- **Exercise description**:
Write out, without any change, the lines in the material below that run from the line with "PET-OMat-S (machine-learned potential) run on CoPtB" through the line with "DFT (LDA) run", both included.

** Opening Data records block **

{"compound": "Ag₂CoSn", "space_group": "Pmm2", "method": "PBE", "density of states N(E) averaged over approximately EF ± 0.2 eV [states/eV per atom]": 0.748, "electron spin polarization in an energy window around EF [%]": -56.12, "maximum spin magnetic moment on a single atom [μ_B]": 1.506}
{"compound": "L12 NiAu₃", "space_group": "Pm3̄m", "method": "PBEsol", "remark": "doubtful", "density of states N(E) averaged over approximately EF ± 0.2 eV [states/eV per atom]": 0.648, "⟨vF⟩ [10⁵ m/s]": 4.915}
{"compound": "HfTaNb₂N₄", "space_group": "P2/m", "system": "pressurized to 5 GPa", "method": "revPBE", "density of states N(E) averaged over approximately EF ± 0.2 eV [states/eV per atom]": 0.369}
{"compound": "NbWMo", "space_group": "P3m1", "system": "pressurized to 4 GPa", "method": "rSCAN", "density of states N(E) averaged over approximately EF ± 0.2 eV [states/eV per atom]": 0.465, "⟨vF⟩ [10⁵ m/s]": 8.167}
{"compound": "rock-salt ZrN", "space_group": "Fm-3m", "system": "+4.5% biaxial strain in the (110) plane", "method": "r2SCAN", "density of states N(E) averaged over approximately EF ± 0.2 eV [states/eV per atom]": 0.330, "⟨vF⟩ [10⁵ m/s]": 10.01, "energy difference ΔE with respect to the unstrained lattice [meV per atom]": 70.36, "average in-plane normal stress (+ tensile, − compressive) [GPa]": 19.68}
{"compound": "Ta₂CN", "space_group": "P3m1", "system": "-2% (0001) biaxial strain", "method": "PBE", "density of states N(E) averaged over approximately EF ± 0.2 eV [states/eV per atom]": 0.567, "⟨vF⟩ [10⁵ m/s]": 3.597, "energy difference ΔE with respect to the unstrained lattice [meV per atom]": 9.389, "average in-plane normal stress (+ tensile, − compressive) [GPa]": -5.693}
{"compound": "Ba2RuNbO6", "space_group": "P4/mmm", "method": "LDA", "density of states N(E) averaged over approximately EF ± 0.2 eV [states/eV per atom]": 0.413, "electron spin polarization in an energy window around EF [%]": -2.22, "maximum spin magnetic moment on a single atom [μ_B]": 0.324}
{"compound": "nickeline (nickel monoarsenide)", "method": "PBEsol", "density of states N(E) averaged over approximately EF ± 0.2 eV [states/eV per atom]": 0.603}
{"compound": "B2 ErZn", "space_group": "Pm-3m", "system": "-1% uniaxial strain along [110]", "method": "PBE", "density of states N(E) averaged over approximately EF ± 0.2 eV [states/eV per atom]": 7.950, "⟨vF⟩ [10⁵ m/s]": 0.467, "electron spin polarization in an energy window around EF [%]": -92.29, "maximum spin magnetic moment on a single atom [μ_B]": 2.405}
{"compound": "WGeSi", "space_group": "I4mm", "system": "+2.25% biaxial strain in the (100) plane, other dimensions held", "method": "PBE+SOC", "density of states N(E) averaged over approximately EF ± 0.2 eV [states/eV per atom]": 0.212, "⟨vF⟩ [10⁵ m/s]": 4.401}
{"compound": "MgCuClBr₃", "system": "free-standing 2D crystal", "method": "BLYP", "density of states N(E) averaged over approximately EF ± 0.2 eV [states/eV per atom]": 0.393, "electron spin polarization in an energy window around EF [%]": -35.20, "maximum spin magnetic moment on a single atom [μ_B]": 0.393}
{"compound": "BaCu₃O₄", "space_group": "Cmmm", "system": "sheared by +3.6% between the [100] and [001] axes", "method": "PBE+D3", "density of states N(E) averaged over approximately EF ± 0.2 eV [states/eV per atom]": 0.372}
{"compound": "MoAl", "space_group": "Cmmm", "system": "[100] axis strained uniaxially by +1.5%", "method": "r2SCAN", "density of states N(E) averaged over approximately EF ± 0.2 eV [states/eV per atom]": 0.550, "uniaxial stress (tension positive) [GPa]": 2.853}
{"compound": "SrGa₂In₂", "space_group": "Imm2", "method": "PBE+D3(BJ)", "density of states N(E) averaged over approximately EF ± 0.2 eV [states/eV per atom]": 0.308}
{"compound": "nickel monosilicide", "space_group": "Pmmn", "system": "[010] axis strained uniaxially by +1.2%", "method": "LDA", "density of states N(E) averaged over approximately EF ± 0.2 eV [states/eV per atom]": 0.265, "⟨vF⟩ [10⁵ m/s]": 5.870, "energy difference ΔE with respect to the unstrained lattice [meV per atom]": 0.496, "uniaxial stress (tension positive) [GPa]": 0.749}
{"compound": "Al2Ru", "space_group": "Fm-3m", "system": "on the lattice of Al2Cu", "method": "PBEsol+SOC", "density of states N(E) averaged over approximately EF ± 0.2 eV [states/eV per atom]": 0.380, "⟨vF⟩ [10⁵ m/s]": 8.091}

Simulation summary

compound & symmetry & system & experiment & theory & remark & result \\
\hline
rhombohedral Ba1 F6 Ir1 & R-3m & (11-20) in-plane biaxial strain of +0.75% & - & LDA & - & density of states within about 0.2 eV of the Fermi level 0.963 states/eV per atom; spin polarisation near the Fermi level -92.29 %; largest spin moment on one atom 0.677 μB \\
tetragonal Ag1 Mo1 Ru1 & I4mm & - & - & PBEsol & - & density of states within about 0.2 eV of the Fermi level 0.757 states/eV per atom; mean Fermi velocity 4.209 10⁵ m/s \\
tetragonal Hg1 Na1 Sb1 & P4/nmm & - & - & PBEsol & - & density of states within about 0.2 eV of the Fermi level 0.263 states/eV per atom \\
Fe6SnSi & P4/mmm & - & - & PBEsol & - & density of states within about 0.2 eV of the Fermi level 0.787 states/eV per atom; spin polarisation near the Fermi level -26.78 %; shear modulus (Hill average) 76.27 GPa; Young's modulus (Hill average) 203.3 GPa; elastic constant C11 354.0 GPa; elastic constant C12 91.34 GPa \\
Zr5Mo & C2/m & +2.4% biaxial strain in the (001) plane & - & LDA & - & density of states within about 0.2 eV of the Fermi level 1.418 states/eV per atom \\
trigonal C1 Ge4 Si1 & P3m1 & +0.75% strain applied along the [1-100] axis & - & GFN1-xTB (tight binding) & - & density of states within about 0.2 eV of the Fermi level 0.116 states/eV per atom; energy relative to the unstrained cell -0.048 meV/atom; uniaxial stress, positive in tension -0.125 GPa \\
monoclinic Ba2 In1 Sn3 & Cm & - & - & BEEF-vdW & - & density of states within about 0.2 eV of the Fermi level 0.543 states/eV per atom \\
TiCu3Al4 & P4/mmm & - & - & PBEsol & - & density of states within about 0.2 eV of the Fermi level 0.472 states/eV per atom; shear modulus (Hill average) 42.79 GPa; Young's modulus (Hill average) 115.1 GPa; elastic constant C11 216.5 GPa; elastic constant C12 49.29 GPa; elastic constant C13 115.2 GPa \\
orthorhombic As2 B3 In1 Sb2 & Amm2 & - & - & HSE06 & - & density of states within about 0.2 eV of the Fermi level 0.134 states/eV per atom \\
Mn3Pt & P63/mmc & on the lattice of Mn3Pb & unstrained Mn3Pt (Pm-3m): ordered moment = 3 μB (for Mn, 77 K, neutron powder diffraction) & LDA & - & density of states within about 0.2 eV of the Fermi level 0.978 states/eV per atom; spin polarisation near the Fermi level -63.11 %; largest spin moment on one atom 4.034 μB \\
Pt3Ag2 & P-3m1 & - & - & r²SCAN & - & density of states within about 0.2 eV of the Fermi level 0.728 states/eV per atom; Drude plasma energy (mean over directions) 6.865 eV; Drude plasma energy (in the basal plane) 7.829 eV; Drude plasma energy (along c) 4.336 eV; resistivity times mean free path, ρλ (mean over directions) 7.490 10⁻¹⁶ Ω m²; resistivity times mean free path, ρλ (in the basal plane) 6.045 10⁻¹⁶ Ω m² \\
tetragonal C1 Ge3 Si4 & P-4m2 & - & - & r²SCAN-L & - & density of states within about 0.2 eV of the Fermi level 0.032 states/eV per atom \\
tetragonal K1 Mn1 Se2 & I-4m2 & - & - & optB88-vdW & - & density of states within about 0.2 eV of the Fermi level 0.427 states/eV per atom; mean Fermi velocity 3.358 10⁵ m/s; spin polarisation near the Fermi level 99.99 %; largest spin moment on one atom 3.684 μB \\
cubic Al1 Mn1 Pd1 Ru1 & F-43m & using the MnRuNiAl cell parameters & - & r²SCAN+SOC & - & density of states within about 0.2 eV of the Fermi level 0.395 states/eV per atom; largest spin moment on one atom 3.558 μB; largest orbital moment on one atom, in size 0.024 μB \\
hexagonal B4 Ca1 Ti1 & P6/mmm & - & - & r²SCAN+rVV10 & - & density of states within about 0.2 eV of the Fermi level 0.305 states/eV per atom; Drude plasma energy (mean over directions) 4.478 eV; Drude plasma energy (in the basal plane) 4.871 eV; Drude plasma energy (along c) 3.565 eV; resistivity times mean free path, ρλ (mean over directions) 12.66 10⁻¹⁶ Ω m²; resistivity times mean free path, ρλ (in the basal plane) 10.90 10⁻¹⁶ Ω m² \\
tetragonal Mo3 Nb1 Ta1 & I4mm & - & - & AM05 & - & density of states within about 0.2 eV of the Fermi level 0.536 states/eV per atom \\
hexagonal P1 Pt1 Sr1 & P6$_3$/mmc & - & - & PBEsol & - & density of states within about 0.2 eV of the Fermi level 0.527 states/eV per atom; shear modulus (Hill average) 37.31 GPa; Young's modulus (Hill average) 98.91 GPa; elastic constant C11 184.3 GPa; elastic constant C12 120.5 GPa; elastic constant C13 46.42 GPa \\
orthorhombic Hf1 P2 Sc2 & Immm & - & - & AM05 & - & density of states within about 0.2 eV of the Fermi level 0.590 states/eV per atom \\
Nb4Ti3Mo2 & P-3m1 & - & - & r²SCAN+SOC & - & density of states within about 0.2 eV of the Fermi level 1.333 states/eV per atom \\
VTiSn2C4 & P3m1 & on the lattice of HfTiSn2C4 & - & HSE06 & - & density of states within about 0.2 eV of the Fermi level 0.195 states/eV per atom \\
rhombohedral Cu1 Ga1 La1 Pt1 & R3m & - & - & PBEsol & - & density of states within about 0.2 eV of the Fermi level 0.577 states/eV per atom; mean Fermi velocity 5.038 10⁵ m/s; shear modulus (Hill average) 29.09 GPa; Young's modulus (Hill average) 78.78 GPa; elastic constant C11 153.2 GPa; elastic constant C12 72.85 GPa \\
orthorhombic Co1 Re2 Sn3 & Cmmm & using the Mn$_2$CoSn$_3$ cell parameters & - & LDA (VWN) & doubtful: the result may owe much to the strain of another method's geometry & density of states within about 0.2 eV of the Fermi level 1.028 states/eV per atom; spin polarisation near the Fermi level -35.52 %; largest spin moment on one atom 0.699 μB \\
cubic Ga2 N1 Sc6 & Fm-3m & +1% (001) biaxial strain, out-of-plane dimension fixed & - & OFR2 & - & density of states within about 0.2 eV of the Fermi level 0.951 states/eV per atom \\
B20 PtAl & - & +1.2% strain applied along the [111] axis & - & HSE06 & - & density of states within about 0.2 eV of the Fermi level 0.155 states/eV per atom; energy relative to the unstrained cell 1.398 meV/atom; uniaxial stress, positive in tension 2.615 GPa \\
DFT (PBEsol) run on GeHfO3 in Pm-3m finished: V/N = 13 A^3/atom
SevenNet-l3i5+D3(BJ) (machine-learned potential) run on Li2NiMn3O8 in R-3m, -1% biaxial strain in the (0001) plane (remark: not the ground state) finished: V/N = 10 A^3/atom
DFT (PBEsol) run on Zn6S4SeTe in P3m1, trigonal finished: V/N = 21 A^3/atom
DFT (PBEsol) run on YZnFeO4 in R3m, rhombohedral finished: V/N = 12 A^3/atom
DFT (PBEsol) run on Hf4Zr3Sn in Pmm2, orthorhombic finished: V/N = 22 A^3/atom
CHGNet 0.3.0 (machine-learned potential) run on BN in F-43m, +2% biaxial strain in the (001) plane finished: V/N = 6 A^3/atom; vs observed: unstrained BN (F-43m): volume 5.91 Å³/atom (diffraction)
PET-OMat-S (machine-learned potential) run on ZrNbCrN3 in Imm2, orthorhombic, under biaxial strain of -1.5% in the (001) plane finished: V/N = 11 A^3/atom
DFT (PBEsol) run on Bi2Sc4InGaN8 in Cmmm finished: V/N = 13 A^3/atom
LAK run on hexagonal lutetium sesquioxide, under biaxial strain of +1.5% in the (0001) plane finished: V/N = 13 A^3/atom; vs observed: unstrained Lu2O3 (I213): volume 14.02 Å³/atom (diffraction)
PET-MAD-S 1.6 (machine-learned potential) run on A15 V3Ir finished: V/N = 13 A^3/atom; vs observed: volume 13.70 Å³/atom (diffraction)
PET-OMat-S (machine-learned potential) run on Mn2IrCoGe2 in P-6m2, hexagonal finished: V/N = 14 A^3/atom
AM05 run on Co3Cu2 in C2/m, monoclinic, under biaxial strain of +1.6% in the (100) plane finished: V/N = 11 A^3/atom
DFT (r2SCAN) run on cubic perovskite lead hafnium oxide finished: V/N = 14 A^3/atom; vs observed: PbHfO3 (Pbam): volume 14.10 Å³/atom (100 K, diffraction)
PET-OMAD-S (machine-learned potential) run on 2H-zinc monosulfide, uniaxially strained by +0.5% along [0001] finished: V/N = 19 A^3/atom; vs observed: unstrained ZnS (P63mc): volume 19.81 Å³/atom (diffraction)
rigid-ion Morse (force field) run on zinc tin trioxide in Cm, monoclinic (remark: doubtful: it relaxed to a cell whose proportions differ from the given one's by over 8%) finished: V/N = 12 A^3/atom
MACE-MPA-0 (machine-learned potential) run on iodic anhydride in P21/c, monoclinic, under biaxial strain of -1.5% in the (010) plane finished: V/N = 16 A^3/atom
PBE+D4 run on tridymite-type aluminium orthophosphate in P63mc, hexagonal, under biaxial strain of +2.4% in the (0001) plane finished: V/N = 18 A^3/atom; vs observed: unstrained AlPO4 (P3221): volume 12.88 Å³/atom (298 K, diffraction)
DFT (PBEsol) run on BeGeCTe in I212121, -2.4% uniaxial strain along [100] finished: V/N = 16 A^3/atom
PET-OMat-S (machine-learned potential) run on CoPtB in Ima2, orthorhombic finished: V/N = 11 A^3/atom
PW91 run on Al3NP2 in I-4m2, tetragonal finished: V/N = 17 A^3/atom
DFT (PBEsol) run on ordered Zr0.5Ti0.5N in P4/mmm, tetragonal, under biaxial strain of -1.6% in the (001) plane finished: V/N = 10 A^3/atom
DFT (PBEsol) run on Sr3VMnO8 in R3m, rhombohedral finished: V/N = 14 A^3/atom
DFT (PBE) run on WO3 in Pm-3m, +0.75% biaxial strain in the (001) plane finished: V/N = 14 A^3/atom; vs observed: unstrained WO3 (P21/c): volume 13.24 Å³/atom (diffraction)
DFT (r2SCAN) run on IrNi in Cmmm finished: V/N = 13 A^3/atom
PET-OMAD-S (machine-learned potential) run on AgBiO2 in P4mm, tetragonal, under 6 GPa finished: V/N = 14 A^3/atom
PET-OMat-S (machine-learned potential) run on rock-salt scandium monosulphide in Fm-3m, cubic, under biaxial strain of +4.5% in the (111) plane finished: V/N = 19 A^3/atom; vs observed: unstrained ScS (Fm-3m): volume 17.23 Å³/atom (diffraction)
DFT (PBE) run on IrAl3 in Pm-3m, cubic finished: V/N = 14 A^3/atom
rev-vdW-DF2 run on boron antimonide in P63/mmc, hexagonal finished: V/N = 23 A^3/atom
DFT (LDA) run on tetragonal silver gallium disulfide, under biaxial strain of +2% in the (001) plane finished: V/N = 21 A^3/atom; vs observed: unstrained AgGaS2 (I-42d): volume 21.30 Å³/atom (diffraction)
Stillinger-Weber (force field) run on ordered Cd0.5Hg0.5Se in P-4m2, tetragonal, under biaxial strain of +1% in the (001) plane finished: V/N = 28 A^3/atom
GFN1-xTB (tight binding) run on In3PAs2 in P3m1 finished: V/N = 28 A^3/atom
rigid-ion Morse (force field) run on Si2GeO6 in C222, orthorhombic, under biaxial strain of -1% in the (001) plane finished: V/N = 15 A^3/atom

** Closing Data records block **

- **The completed task**:
PET-OMat-S (machine-learned potential) run on CoPtB in Ima2, orthorhombic finished: V/N = 11 A^3/atom
PW91 run on Al3NP2 in I-4m2, tetragonal finished: V/N = 17 A^3/atom
DFT (PBEsol) run on ordered Zr0.5Ti0.5N in P4/mmm, tetragonal, under biaxial strain of -1.6% in the (001) plane finished: V/N = 10 A^3/atom
DFT (PBEsol) run on Sr3VMnO8 in R3m, rhombohedral finished: V/N = 14 A^3/atom
DFT (PBE) run on WO3 in Pm-3m, +0.75% biaxial strain in the (001) plane finished: V/N = 14 A^3/atom; vs observed: unstrained WO3 (P21/c): volume 13.24 Å³/atom (diffraction)
DFT (r2SCAN) run on IrNi in Cmmm finished: V/N = 13 A^3/atom
PET-OMAD-S (machine-learned potential) run on AgBiO2 in P4mm, tetragonal, under 6 GPa finished: V/N = 14 A^3/atom
PET-OMat-S (machine-learned potential) run on rock-salt scandium monosulphide in Fm-3m, cubic, under biaxial strain of +4.5% in the (111) plane finished: V/N = 19 A^3/atom; vs observed: unstrained ScS (Fm-3m): volume 17.23 Å³/atom (diffraction)
DFT (PBE) run on IrAl3 in Pm-3m, cubic finished: V/N = 14 A^3/atom
rev-vdW-DF2 run on boron antimonide in P63/mmc, hexagonal finished: V/N = 23 A^3/atom
DFT (LDA) run on tetragonal silver gallium disulfide, under biaxial strain of +2% in the (001) plane finished: V/N = 21 A^3/atom; vs observed: unstrained AgGaS2 (I-42d): volume 21.30 Å³/atom (diffraction)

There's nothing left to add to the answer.